Zongben Xu was the vice-president of Xi’an Jiaotong University. He currently makes several important services for government and professional societies, including the director for Pazhou Lab (Huangpu), director for the National Engineering Laboratory for Big Data Analytics, a member of National Big Data Expert Advisory Committee and the Strategic Advisory Committee member of National Open Innovation Platform for New Generation of Artificial Intelligence.
Viewing Statistics from a Data Science Perspective
Zongben Xu
(Xi’an Jiaotong University, Pengcheng Lab/Pazhou Lab(Huangpu))
In the era of big data, characterized by digitization, networking, and intelligence, data serves as both a production factor and a powerful tool for scientific discovery. Statistics has long been considered as the scientific foundation and methodology, guiding and leading the generation, analysis, and utilization of data. Can this guiding and leading role continue in the age of big data? The statistics community is supposed to ponder and answer this question. This talk will discuss this issue.

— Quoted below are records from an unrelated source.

Task: estimate the r²SCAN+rVV10 shifted to the HSE06 gap result for Ba₂KAsO (P4/mmm).
Answer: ordinary refractive index at 589 nm 2.88 and refractive index n in the crystallographic c direction at λ = 589 nm 2.89

Q: What does r²SCAN shifted to the HSE06 gap give for ScSbO₄ (C2/c)?
A: The nb(589 nm) is 2.04, the 589 nm refractive index for polarization 53° off the c-axis is 2.05 and the n (λ = 589 nm, E at 12° to a) is 2.11.

Task: estimate the r²SCAN+U shifted to the HSE06 gap result for VNiMg₁₄O₁₆ (Pmmm).
Answer: index of refraction along a at a wavelength of 589 nm 1.77, nb(589 nm) 1.75 and refractive index n in the crystallographic c direction at λ = 589 nm 1.75

Q: What does r²SCAN shifted to the HSE06 gap give for WBiYO₆ (P3̄1c)?
A: The ordinary refractive index at 589 nm is 2.46 and the refractive index n in the crystallographic c direction at λ = 589 nm is 2.41.

Task: estimate the r²SCAN+rVV10 shifted to the HSE06 gap result for C14H11BrO2S (P21).
Answer: n (λ = 589 nm, E at 6° to a) 1.73, nb(589 nm) 1.99 and refractive index at 589 nm nearly normal to the ab plane 2.70

Q: What does r²SCAN shifted to the HSE06 gap give for TaCsTeO₆ (P312)?
A: The ordinary refractive index at 589 nm is 1.85 and the refractive index n in the crystallographic c direction at λ = 589 nm is 1.74.

Q: What does r²SCAN+U shifted to the HSE06 gap give for La5MnOs3O16 (P-1)?
A: The n (λ = 589 nm, E at 46° to a) is 2.55, the refractive index at 589 nm in a direction 40° from the b axis is 2.68 and the 589 nm refractive index for polarization 15° off the c-axis is 2.91.

Task: estimate the r²SCAN shifted to the HSE06 gap result for Gd4Zr3O12 (P1).
Answer: 589 nm refractive index for polarization 58° off the c-axis 2.03, n (λ = 589 nm, E at 29° to a) 2.07 and 589 nm refractive index for polarization 33° off the c-axis 2.08

Task: estimate the r²SCAN+rVV10 shifted to the HSE06 gap result for Tm₂K₃SbTe₆ (C2/m).
Answer: index of refraction at 589 nm for light polarized perpendicular to the ab-plane 2.89, nb(589 nm) 3.44 and index of refraction along a at a wavelength of 589 nm 3.44

Q: What does r²SCAN+rVV10 shifted to the HSE06 gap give for Ag₂Te₂O₅ (Ima2)?
A: The index of refraction along a at a wavelength of 589 nm is 2.43, the nb(589 nm) is 2.32 and the refractive index n in the crystallographic c direction at λ = 589 nm is 2.24.

Q: What does r²SCAN+rVV10 shifted to the HSE06 gap give for MgH₂P₂O₆·4H₂O (P1̄)?
A: The refractive index at 589 nm in a direction 33° from the b axis is 1.53, the 589 nm refractive index for polarization 61° off the c-axis is 1.56 and the 589 nm refractive index for polarization 34° off the c-axis is 1.58.

Task: estimate the r²SCAN shifted to the HSE06 gap + SOC result for BiGaIr2S6 (P21/m).
Answer: 589 nm refractive index for polarization 21° off the c-axis 3.68, n (λ = 589 nm, E at 47° to a) 3.85 and nb(589 nm) 4.04

Q: What does r²SCAN+rVV10 shifted to the HSE06 gap give for NaPuCl4 (P4/mmm)?
A: The ordinary refractive index at 589 nm is 1.79 and the refractive index n in the crystallographic c direction at λ = 589 nm is 1.76.

Q: What does r²SCAN shifted to the HSE06 gap give for Na3TmY2S6 (C2/m)?
A: The index of refraction at 589 nm for light polarized perpendicular to the ab-plane is 2.21, the index of refraction along a at a wavelength of 589 nm is 2.34 and the nb(589 nm) is 2.34.

Task: estimate the r²SCAN shifted to the HSE06 gap result for MnCu₂GeS₄ (I4̄2m).
Answer: ordinary refractive index at 589 nm 3.00 and refractive index n in the crystallographic c direction at λ = 589 nm 3.13

Q: What does r²SCAN+U shifted to the HSE06 gap give for ZnV3O8 (Cm)?
A: The nb(589 nm) is 1.79, the 589 nm refractive index for polarization 4° off the c-axis is 2.03 and the RI at 589 nm (almost normal to the bc plane) is 3.16.

Task: estimate the r²SCAN+rVV10 shifted to the HSE06 gap result for C₈H₁₄F₂O₅ (P1̄).
Answer: n (λ = 589 nm, E at 34° to a) 1.53, refractive index at 589 nm in a direction 40° from the b axis 1.54 and 589 nm refractive index for polarization 44° off the c-axis 1.55

Q: What does r²SCAN shifted to the HSE06 gap give for EuK₃Si₂O₇ (P6₃/mmc)?
A: The ordinary refractive index at 589 nm is 1.59 and the refractive index n in the crystallographic c direction at λ = 589 nm is 1.60.
As measured, EuK3Si2O7 (type A) has a refractive index of 1.713 (single crystal, in the basal plane) and a refractive index of 1.709 (single crystal, along c).

Task: estimate the r²SCAN+rVV10 shifted to the HSE06 gap result for Al₂Na₂Te₃S (C2).
Answer: index of refraction along a at a wavelength of 589 nm 2.37, nb(589 nm) 2.48 and index of refraction at 589 nm for light polarized perpendicular to the ab-plane 2.51

Task: estimate the r²SCAN+rVV10 shifted to the HSE06 gap result for zero-dimensional perovskite tetracesium lead hexabromide (R3̄c).
Answer: ordinary refractive index at 589 nm 1.84 and refractive index n in the crystallographic c direction at λ = 589 nm 1.85

Task: estimate the r²SCAN shifted to the HSE06 gap result for KLiZrS3 (P21/m).
Answer: n (λ = 589 nm, E at 22° to a) 2.31, 589 nm refractive index for polarization 40° off the c-axis 2.53 and nb(589 nm) 2.66

Q: What does r²SCAN shifted to the HSE06 gap give for CrAlGd₃S₇ (P1)?
A: The 589 nm refractive index for polarization 29° off the c-axis is 2.61, the refractive index at 589 nm in a direction 12° from the b axis is 2.66 and the n (λ = 589 nm, E at 19° to a) is 3.00.

Q: What does r²SCAN shifted to the HSE06 gap give for TlIrTeO6 (Imma)?
A: The index of refraction along a at a wavelength of 589 nm is 3.80, the nb(589 nm) is 2.40 and the refractive index n in the crystallographic c direction at λ = 589 nm is 2.37.

Task: estimate the r²SCAN shifted to the HSE06 gap result for Sn₂IF₃ (Cmcm).
Answer: index of refraction along a at a wavelength of 589 nm 2.34, nb(589 nm) 2.15 and refractive index n in the crystallographic c direction at λ = 589 nm 2.32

Big data nurtures data science, and data science carries the future of big data. First, we rigorously define data science, elaborating on its multidisciplinary attributes, advanced nature, "three transformations" connotation, and unique disciplinary methodology of "modeling, analysis, computation, and learning fusion." Secondly, we compare the similarities and differences between data science and statistics, pointing out the unique contributions of statistics to data science and its "core" role in the development of data science. Based on this, we outline the limitations of statistics in terms of research objects, methods, and values. We provide examples to demonstrate that the integration of data science and statistics can inspire new research questions and methods in various fields, thereby promoting the novel development of data science. Consequently, we assert that statistics can continue to guide and lead data science disciplines in the big data era if it proactively embraces and strides towards data science.